Bulk inserts

One of the features that is particularly useful when inserting large amount of data is bulk inserting. This is an optimized time-saving approach with few drawbacks that will be described later.

From the developer side, the API can be used as follows:

using (var bulkInsert = store.BulkInsert())
{
	for (int i = 0; i < 1000 * 1000; i++)
	{
		bulkInsert.Store(new User
			{
				Name = "Users #" + i
			});
	}
}

The BulkInsert method is a part of IDocumentStore and is used to start a BulkInsertOperation.

public interface IDocumentStore
{
	BulkInsertOperation BulkInsert(string database = null, BulkInsertOptions options = null);
}

public class BulkInsertOptions
{
	public bool CheckForUpdates { get; set; }

	public bool CheckReferencesInIndexes { get; set; }

	public int BatchSize { get; set; }
}

The available BulkInsertOptions are:

  • CheckForUpdates - enables document updates (default: false)
  • CheckReferencesInIndexes - enables reference checking (default: false)
  • BatchSize - used batch size (default: 512)

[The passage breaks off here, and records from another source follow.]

| O31 | 5.00 | −2.77 2.08 −3.60 | 0.34 | 0.00 |
| O40 | 6.00 | 2.61 −2.29 −4.89 | 0.48 | 0.00 |

VASP's levels round the last filled one were these, in eV.

```
 spin component 1
 k-point     1 :       0.1880    0.2700    0.1670
  band No.  band energies     occupation
    277       2.5523      1.00000
    278       2.6470      1.00000
    279       2.6945      1.00000
    280       2.7758      1.00000
    281       2.8384      1.00000
    282       3.4616      1.00000
    283       5.1010      0.00000
    284       5.1954      0.00000
    285       5.2515      0.00000
    286       5.3727      0.00000
    287       5.4129      0.00000
    288       5.5066      0.00000
 spin component 2
 k-point     1 :       0.1880    0.2700    0.1670
  band No.  band energies     occupation
    276       2.5278      1.00000
    277       2.5658      1.00000
    278       2.6549      1.00000
    279       2.6972      1.00000
    280       2.7808      1.00000
    281       2.8416      1.00000
    282       4.4173      0.00000
    283       5.1044      0.00000
    284       5.2121      0.00000
    285       5.2576      0.00000
    286       5.3789      0.00000
    287       5.4190      0.00000
```

The mean potential at the atoms differs from the perfect cell's so that +0.086 eV is added to each, and the perfect cell's highest filled level, 2.947 eV, is taken away. The shares are from VASP's projections on the atoms.

| Spin | Band | Level (eV) | Filling | Atoms spanned | Largest shares |
|---|---|---|---|---|---|
| up | 282 | 0.60 | 1.00 | 4.5 | Ag70 41%, O30 12%, O32 11% |
| up | 283 | 2.24 | 0.00 | 16.7 | N11 14%, N3 14%, N4 7% |
| down | 281 | −0.02 | 1.00 | 11.8 | Ag69 17%, Ag62 16%, Ag67 11% |
| down | 282 | 1.56 | 0.00 | 3.5 | Ag70 50%, O30 9%, O16 9% |

VASP's potentials at the atoms were these, in eV.

```
       1 -74.4606       2 -74.5971       3 -75.1826       4 -75.0712       5 -74.5812
       6 -74.6029       7 -74.8804       8 -75.1231       9 -74.6135      10 -74.6457
      11 -75.2430      12 -74.6945      13 -76.5787      14 -74.5243      15 -77.0371
      16 -74.3437      17 -76.4901      18 -77.0871      19 -76.6967      20 -76.5939
      21 -77.2546      22 -77.1604      23 -75.0119      24 -76.4873      25 -77.0023
      26 -74.8470      27 -77.1028      28 -76.3778      29 -76.5068      30 -74.2304
      31 -77.1238      32 -74.2821      33 -76.5853      34 -77.1201      35 -76.6057
      36 -76.6381      37 -77.1943      38 -77.0014      39 -74.8986      40 -76.5260
      41 -77.0560      42 -74.7193      43 -76.9070      44 -76.6518      45 -76.5459
      46 -74.3209      47 -76.6879      48 -74.4863      49 -76.6580      50 -76.5872
      51 -76.7294      52 -76.6552      53 -76.8233      54 -77.2664      55 -74.8095
      56 -76.5894      57 -76.7037      58 -74.8619      59 -77.1737      60 -76.5537
      61 -78.2971      62 -78.2630      63 -78.6081      64 -78.1421      65 -78.4391
      66 -78.3705      67 -78.2384      68 -78.3291      69 -78.3089      70 -79.3090
      71-102.1719      72-102.3420      73-101.9130      74-102.1280      75-102.0183
      76-101.9105      77-102.2909      78-102.1754
```

The point-charge model gives +0.188 eV for the images. Beyond 5.08 Å the 33 far atoms' potentials differ from the model's by +0.103 V, with a scatter of 0.105 V. So E_corr = 0.188 − (−1)(0.103) = +0.291 eV.

E_defect − E_perfect = −816.8565 − (−826.0454) = 9.189 eV.

With the second sampling of k the same atoms gave this.

```
   1 F= -.81679804E+03 E0= -.81679804E+03  d E =-.958043E-26  mag=     1.0000
```

There the difference is −816.7980 − (−825.9976) = 9.200 eV. The error bar is √(0.011² + 0.105² + 0.011²), which is rounded to 0.11 eV.

Against the pure elements, with E_F = 0, E_f = 9.189 + (0.291) + (−22.216) − (−21.035) + (−1)(2.064) = 6.24 ± 0.11 eV. It becomes 6.24 + (−4.80) − (−0.85) = 2.29 eV when O-rich and 6.24 + (−4.30) − (−0.69) = 2.62 eV when O-poor.

##### Charge −2

VASP printed this energy after each step of the relaxation, in eV, and then these last iterations.

```
   1 F= -.81104942E+03 E0= -.81104899E+03  d E =-.860363E-03
   1 F= -.81129574E+03 E0= -.81129574E+03  d E =-.811296E+03
   2 F= -.81106360E+03 E0= -.81106360E+03  d E =-.811064E+03
   3 F= -.81153189E+03 E0= -.81153189E+03  d E =-.811532E+03
   4 F= -.81097923E+03 E0= -.81097923E+03  d E =-.810979E+03
   5 F= -.81192640E+03 E0= -.81192640E+03  d E =-.811926E+03
   6 F= -.80948402E+03 E0= -.80948402E+03  d E =-.809484E+03
   7 F= -.81185147E+03 E0= -.81185147E+03  d E =-.811851E+03
   8 F= -.81207543E+03 E0= -.81207543E+03  d E =-.812075E+03
   9 F= -.81191763E+03 E0= -.81191763E+03  d E =-.811918E+03
  10 F= -.81216866E+03 E0= -.81216866E+03  d E =-.812169E+03
  11 F= -.81215355E+03 E0= -.81215355E+03  d E =-.812154E+03
  12 F= -.81170743E+03 E0= -.81170743E+03  d E =-.811707E+03
  13 F= -.81221472E+03 E0= -.81221472E+03  d E =-.812215E+03
  14 F= -.81208293E+03 E0= -.81208293E+03  d E =-.812083E+03
  15 F= -.81222674E+03 E0= -.81222674E+03  d E =-.812227E+03
  16 F= -.81200665E+03 E0= -.81200665E+03  d E =-.812007E+03
  17 F= -.81226719E+03 E0= -.81226719E+03  d E =-.812267E+03
  18 F= -.81205834E+03 E0= -.81205834E+03  d E =-.812058E+03
  19 F= -.81225876E+03 E0= -.81225876E+03  d E =-.812259E+03
  20 F= -.81213086E+03 E0= -.81213086E+03  d E =-.812131E+03
  21 F= -.81228730E+03 E0= -.81228730E+03  d E =-.812287E+03
  22 F= -.81225576E+03 E0= -.81225576E+03  d E =-.812256E+03
  23 F= -.81229656E+03 E0= -.81229656E+03  d E =-.812297E+03
  24 F= -.81228060E+03 E0= -.81228060E+03  d E =-.812281E+03
  25 F= -.81221085E+03 E0= -.81221085E+03  d E =-.812211E+03
  26 F= -.81230551E+03 E0= -.81230551E+03  d E =-.812306E+03
  27 F= -.81223415E+03 E0= -.81223415E+03  d E =-.812234E+03
  28 F= -.81231496E+03 E0= -.81231496E+03  d E =-.812315E+03
  29 F= -.81228576E+03 E0= -.81228576E+03  d E =-.812286E+03
  30 F= -.81232676E+03 E0= -.81232676E+03  d E =-.812327E+03
  31 F= -.81232949E+03 E0= -.81232949E+03  d E =-.812329E+03
  32 F= -.81229752E+03 E0= -.81229752E+03  d E =-.812298E+03
  33 F= -.81233890E+03 E0= -.81233890E+03  d E =-.812339E+03
  34 F= -.81231359E+03 E0= -.81231359E+03  d E =-.812314E+03
  35 F= -.81234940E+03 E0= -.81234940E+03  d E =-.812349E+03
  36 F= -.81235649E+03 E0= -.81235649E+03  d E =-.812356E+03
  37 F= -.81232444E+03 E0= -.81232444E+03  d E =-.812324E+03
  38 F= -.81236673E+03 E0= -.81236673E+03  d E =-.812367E+03
  39 F= -.81237801E+03 E0= -.81237801E+03  d E =-.812378E+03
  40 F= -.81234805E+03 E0= -.81234805E+03  d E =-.812348E+03
  41 F= -.81238786E+03 E0= -.81238786E+03  d E =-.812388E+03
  42 F= -.81239444E+03 E0= -.81239444E+03  d E =-.812394E+03
  43 F= -.81236876E+03 E0= -.81236876E+03  d E =-.812369E+03
  44 F= -.81239090E+03 E0= -.81239090E+03  d E =-.812391E+03
  45 F= -.81237820E+03 E0= -.81237820E+03  d E =-.812378E+03
  46 F= -.81233077E+03 E0= -.81233077E+03  d E =-.812331E+03
  47 F= -.81240503E+03 E0= -.81240503E+03  d E =-.812405E+03
  48 F= -.81233908E+03 E0= -.81233908E+03  d E =-.812339E+03
  49 F= -.81241198E+03 E0= -.81241198E+03  d E =-.812412E+03
  50 F= -.81238276E+03 E0= -.81238276E+03  d E =-.812383E+03
  51 F= -.81242244E+03 E0= -.81242244E+03  d E =-.812422E+03
  52 F= -.81239822E+03 E0= -.81239822E+03  d E =-.812398E+03
  53 F= -.81242960E+03 E0= -.81242960E+03  d E =-.812430E+03
  54 F= -.81242344E+03 E0= -.81242344E+03  d E =-.812423E+03
  55 F= -.81241478E+03 E0= -.81241478E+03  d E =-.812415E+03
  56 F= -.81239776E+03 E0= -.81239776E+03  d E =-.812398E+03
  57 F= -.81234464E+03 E0= -.81234464E+03  d E =-.812345E+03
  58 F= -.81242510E+03 E0= -.81242510E+03  d E =-.812425E+03
  59 F= -.81239753E+03 E0= -.81239753E+03  d E =-.812398E+03
   1 F= -.81242504E+03 E0= -.81242504E+03  d E =-.573712E-33

       N       E                     dE             d eps       ncg     rms          rms(c)
...
DAV:   5    -0.812425942186E+03   -0.88029E-02   -0.23077E-01   752   0.136E+00    0.902E-01
DAV:   6    -0.812426694190E+03   -0.75200E-03   -0.52937E-02   696   0.746E-01    0.504E-01
DAV:   7    -0.812425563661E+03    0.11305E-02   -0.13016E-02   672   0.432E-01    0.348E-01
DAV:   8    -0.812425067311E+03    0.49635E-03   -0.52641E-03   768   0.291E-01    0.121E-01
DAV:   9    -0.812425040133E+03    0.27178E-04   -0.16994E-03   640   0.129E-01    0.104E-01
DAV:  10    -0.812425038856E+03    0.12767E-05   -0.31299E-04   336   0.672E-02
   1 F= -.81242504E+03 E0= -.81242504E+03  d E =-.573712E-33

  free  energy   TOTEN  =      -812.42503886 eV
  energy  without entropy=     -812.42503886  energy(sigma->0) =     -812.42503886
```

At this charge every ion could keep its nominal one. It started from the perfect crystal's positions, slightly shaken. In 61 steps F fell by 1.38 eV, E0 ended at −812.4250 eV, and the largest force ended at 0.436 eV/Å. Its electrons are even in number, and this run had no unpaired spins. The relaxation and the second sampling of k took 43 min of wall time on 16 CPU cores.

Its atoms are N 1 to 12, O 13 to 60, Ag 61 to 70 and In 71 to 78. These are the relaxed atoms nearest to the defect, and any others that moved far.

| Atom | From the defect (Å) | Offset x, y, z (Å) | Moved (Å) |
|---|---|---|---|
| Ag70 (the defect's) | 0.00 | 0.00 0.00 0.00 | 0.26 |
| O46 | 2.27 | 1.87 1.28 −0.06 | 0.17 |
| O16 | 2.31 | −1.82 −1.37 −0.35 | 0.27 |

public class BulkInsertOperation
{
    public delegate void BeforeEntityInsert(string id, RavenJObject data, RavenJObject metadata);
    
	public event BeforeEntityInsert OnBeforeEntityInsert = delegate { };

	public event Action<string> Report { ... }

	public void Store(object entity) { ... }

	public void Store(object entity, string id) { ... }
}

The BulkInsertOperation consist of following the methods and events:

  • Store - method used to store the entity, with optional id parameter to explicitly declare the entity identifier (will be generated automatically on client-side when overload without id will be used)
  • Report - event that will be raised every time a batch has finished processing and after the whole operation
  • OnBeforeEntityInsert - event that will be raised before entity will be processed

Limitations

There are several limitations to the API:

  • Entity Id must be provided at the client side. The client by default will use the HiLo generator in order to generate the Id.
  • Transactions are per batch, not per operation and DTC transactions are not supported.
  • Documents inserted using bulk-insert will not raise notifications. More about Changes API can be found here.
  • Document Updates and Reference Checking must be explicitly turned on (see BulkInsertOptions).
  • AfterCommit method in Put Triggers will be not executed in contrast to AllowPut, AfterPut and OnPut.